Dariya Ordanovich , Esri
Diego Ramiro-Fariñas, Consejo Superior de Investigaciones Científicas (CSIC)
Francesco Billari, Bocconi University
Antonia Tugores, Instituto de Física Interdisciplinar y Sistemas Complejos IFISC (CSIC-UIB)
Francisco Viciana, Institute of Statistics and Cartography of Andalusia
José J. Ramasco, Instituto de Física Interdisciplinar y Sistemas Complejos IFISC (CSIC-UIB)

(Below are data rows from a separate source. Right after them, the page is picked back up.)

# Learned estimates of DFT results for possibly hypothetical materials

When In0.4375Ga0.5625As0.625P0.375/AlP on GaAs(001) is calculated with ML-HSE06 + SOC (remark: this method failed a lab check), the valence band discontinuity ΔE$_v$ (positive if higher in In$_{0.4375}$Ga$_{0.5625}$As$_{0.625}$P$_{0.375}$) is 0.85 eV.
When the TiS$_2$–ML SnS interface is calculated with ML-r2SCAN+rVV10, the W$_{ad}$ (unrelaxed) is 0.40 J/m2.
We ran ML-r²SCAN on a (110) slab of CdHgTe$_2$ in C2/m and found that its IP is 5.35 eV.
When I-43d Bi4Ge3O12(100) on F-43m BeS(100) is calculated with ML-r2SCAN+rVV10 with HSE06 band edges, the valence band discontinuity ΔE$_v$ (positive if higher in Bi$_4$Ge$_3$O$_{12}$) is -1.26 eV.
We ran an ML model of a learned potential on a-Se$_{76}$As$_{16}$Ga$_6$Si$_2$ and found that its mass density is 4.19 g cm⁻³.
When a CaSnO$_3$/Ca$_{0.5}$Ba$_{0.5}$TiO$_3$ heterostructure, strained to K$_{0.5}$Na$_{0.5}$NbO$_3$ (001) is calculated with an ML model of a dielectric-dependent hybrid + SOC (remark: this method failed a lab check), the valence band discontinuity ΔE$_v$ (positive if higher in CaSnO$_3$) is -1.06 eV.
We ran an ML model of the study of adsorption in HSE06+D4 (starting from r2SCAN's structures) on the (001) surface of SrMgBi2 in P4/nmm and found that its HSE06-D4 adsorption energy of CO is -0.58 eV.
When interstitial H in LaSc4Ga3Ge4Se16 in P4 (in the growth that favours it most) is calculated with ML-r2SCAN+rVV10 with HSE06 band edges (remark: further charges may be stable), the defect formation energy E^f for a mid-gap Fermi level is 1.32 eV.
We ran ML-r²SCAN on GaHfAg$_2$S$_4$ in I$\bar{4}$ and found that its E$_{form}$ is -0.75 eV per atom.
When HgZn$_2$K$_3$AsP$_2$ in P4/nmm is calculated with ML-r2SCAN and r2SCAN+rVV10, the electronic part of the relative permittivity (ε$_{el}$) is 7.99.
We ran ML-r2SCANh on Ba3SrSb2O9 in P213 and found that its E$_{form}$ is -2.53 eV per atom.
When Rb6PbCl8 in R-3 is calculated with ML-r2SCAN+rVV10, the conduction-band effective mass is 3.2 m0.
When Tl in Cu at 900 K is calculated with ML-r²SCAN, the ΔG$_{seg}$ (bulk → GB) is -0.72 eV.
When the (001) surface of La2Hf6Cd17Ru4 in I4/mmm is calculated with ML-r²SCAN, the electron work function is 3.48 eV.
When amorphous Ta53Ba22Ti12Nb13 oxide is calculated with ML-r2SCAN+rVV10 (remark: a learned potential made the glass), the mass density is 6.42 g cm⁻³.
When Ge$_{14}$H$_{15}$BrIP$_3$O$_3$ in P$\bar{1}$ is calculated with ML-r2SCAN+rVV10, the conduction-band effective mass is 1.49 m0.
When Cs3AcAs2O6 in P-3m1 is calculated with ML-r²SCAN, the electronic part of the relative permittivity (ε$_{el}$) is 3.17.
We ran ML-GW (G0W0@r2SCAN) on NbTaNa$_2$N$_4$ in P2/m and found that its estimated bandgap energy is 1.65 eV.
We ran ML-r2SCAN+U on Ga$_3$AsP$_2$O$_8$ in P$\bar{1}$ and found that its effective hole mass is 4.3 m0.
When Ba$_8$Cs$_8$Sb$_7$P in P2/c (temperature: 300 K) is calculated with ML-r²SCAN, the phonon thermal conductivity of the isotopically pure crystal is 0.37 W/(m K).
When a La-on-Ca substitution in Al$_2$CaSr$_2$P$_4$ in P2$_1$ is calculated with ML-r2SCAN+rVV10 with HSE06 band edges (remark: further charges may be stable), the (+1/0) CTL above the VBM is 1.52 eV.
We ran ML-r²SCAN on NpGa4 in Imma and found that its E$_{form}$ is -0.35 eV per atom.
We ran ML-r2SCAN with HSE06's shift on a-Te$_{54}$Se$_{21}$Sb$_{18}$Ge$_7$ (remark: a learned potential made the glass; this method failed a lab check) and found that its estimated Tauc gap energy E$_T$ is 0.73 eV.
When Ni(111) bonded to Ta-terminated Ta$_2$N(10$\bar{1}$1) is calculated with ML-r2SCAN+rVV10 (remark: this method failed a lab check), the interface separation energy is 4.93 J/m2.
We ran ML-r²SCAN on the CaAg/ZnO(10$\bar{1}$0) interface and found that its interfacial energy is -2.51 J/m2.
When a (110) slab of Zr$_3$Y$_2$NaC$_4$N in I$\bar{4}$m2 is calculated with ML-r²SCAN, the H adsorption energy (r2SCAN) is -1.13 eV.
When the FeCo$_2$Al/InAlAs$_2$(110) interface is calculated with ML-r2SCAN with HSE06 band edges (remark: this method failed a lab check), the electron barrier height is 0.39 eV.
When GdCu3SiNi in P3 is calculated with ML-r²SCAN, the K$_0$ is 131 GPa.
We ran ML-HSE06 + SOC on a GaSb/InAs$_{0.125}$P$_{0.5625}$Sb$_{0.3125}$ heterostructure, strained to In$_{0.3}$Ga$_{0.7}$As (110) (remark: this method failed a lab check) and found that its valence band discontinuity ΔE$_v$ (positive if higher in GaSb) is 0.51 eV.
We ran ML-r²SCAN on NbRh3 on AlGaN2(000-1) and found that its interfacial energy is 1.92 J/m2.
We ran ML-RPBE on a (10$\bar{1}$1) slab of Ni$_7$Cr$_2$Ca$_3$ in R$\bar{3}$m and found that its RPBE ΔE$_{ads}$(*O) is -1.45 eV.
We ran ML-r²SCAN on largely disordered Zr$_3$Ca deposited on amorphous ZrO$_2$, with 4.5 O/nm² at the interface (remark: a learned potential made the glass) and found that its W$_{sep}$ (unrelaxed) is 4.01 J/m2.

a-Si<sub>0.94</sub>Al<sub>0.04</sub>Y<sub>0.02</sub>O<sub>1.97</sub> by ML-DFT (r2SCAN) (remark: a learned potential made the glass) => formation energy -2.9 eV/atom
Al2O3–MgO–La2O3 glass (31.5 mol% Al2O3, 60.1 mol% MgO, 8.4 mol% La2O3) by ML-DFT (r2SCAN) (remark: a learned potential made the glass) => formation energy -3.1 eV/atom
amorphous Te48Ti40Y12 oxide by ML-DFT (r2SCAN) (remark: a learned potential made the glass) => formation energy -2.2 eV/atom
amorphous Si86La10Y4 oxynitride with 40% N by ML-DFT (r2SCAN) (remark: a learned potential made the glass) => formation energy -2.2 eV/atom
amorphous As63La28Ti9 oxide by ML-DFT (r2SCAN) (remark: a learned potential made the glass) => formation energy -2.5 eV/atom
a-Si<sub>0.17</sub>As<sub>0.25</sub>Te<sub>0.42</sub>S<sub>0.16</sub> by ML-r²SCAN+D3 (remark: a learned potential made the glass) => formation energy -0.1 eV/atom
a-Si<sub>0.69</sub>Al<sub>0.18</sub>Y<sub>0.13</sub>O<sub>1.85</sub> by ML-DFT (r2SCAN) (remark: a learned potential made the glass) => formation energy -3.1 eV/atom
amorphous tellurium yttrium tantalum titanium oxynitride (Y/(Te+Y+Ta+Ti) = 0.32, Ta/(Te+Y+Ta+Ti) = 0.17, Ti/(Te+Y+Ta+Ti) = 0.04, N/(N+O) = 0.36) by ML-DFT (r2SCAN) (remark: a learned potential made the glass) => formation energy -1.9 eV/atom
amorphous silicon aluminum strontium oxynitride (Al/(Si+Al+Sr) = 0.42, Sr/(Si+Al+Sr) = 0.12, N/(N+O) = 0.3) by ML-DFT (r2SCAN) (remark: a learned potential made the glass) => formation energy -2.5 eV/atom
amorphous silicon lanthanum oxynitride (La/(Si+La) = 0.31, N/(N+O) = 0.17) by ML-DFT (r2SCAN) (remark: a learned potential made the glass) => formation energy -2.8 eV/atom
a-Ga<sub>0.25</sub>Si<sub>0.06</sub>Sb<sub>0.05</sub>Te<sub>0.64</sub> by ML-r²SCAN+D3 (remark: a learned potential made the glass) => formation energy -0.2 eV/atom
amorphous La57Si29Sr14 oxynitride with 18% N by ML-DFT (r2SCAN) (remark: a learned potential made the glass) => formation energy -3.0 eV/atom
a-Ge<sub>0.18</sub>Se<sub>0.67</sub>S<sub>0.15</sub> by ML-r²SCAN+D3 (remark: a learned potential made the glass) => formation energy -0.1 eV/atom
SiO2–Ga2O3–La2O3 glass (90.7 mol% SiO2, 4.9 mol% Ga2O3, 4.4 mol% La2O3) by ML-DFT (r2SCAN) (remark: a learned potential made the glass) => formation energy -2.9 eV/atom
a-Si<sub>0.1</sub>As<sub>0.38</sub>Se<sub>0.52</sub> by ML-r²SCAN+D3 (remark: a learned potential made the glass) => formation energy -0.1 eV/atom
amorphous Sb79Sc21 oxide by ML-DFT (r2SCAN) (remark: a learned potential made the glass) => formation energy -2.1 eV/atom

This paper aims to show the potential of Twitter as a rich and timely data source valid for monitoring (‘nowcasting’) and anticipation of demographic trends, shifts and spatial distribution, introducing a significant added value to the official statistical production. Study is built upon an extensive sample of over 100.000.000 tweets with geographic coordinates or location tags retrieved using real-time streaming API for the period from 2015 to 2018 in continental Spain. As a reference data we use official national and regional statistical datasets provided as aggregated time-series and in the form of spatial grid with fertility estimates at minimal spatial resolution of 250 sq.m. in Andalusia. To identify focus group of Twitter users, analyze sentimental scores and latent semantic structures of their timelines a wide range of machine learning techniques is applied.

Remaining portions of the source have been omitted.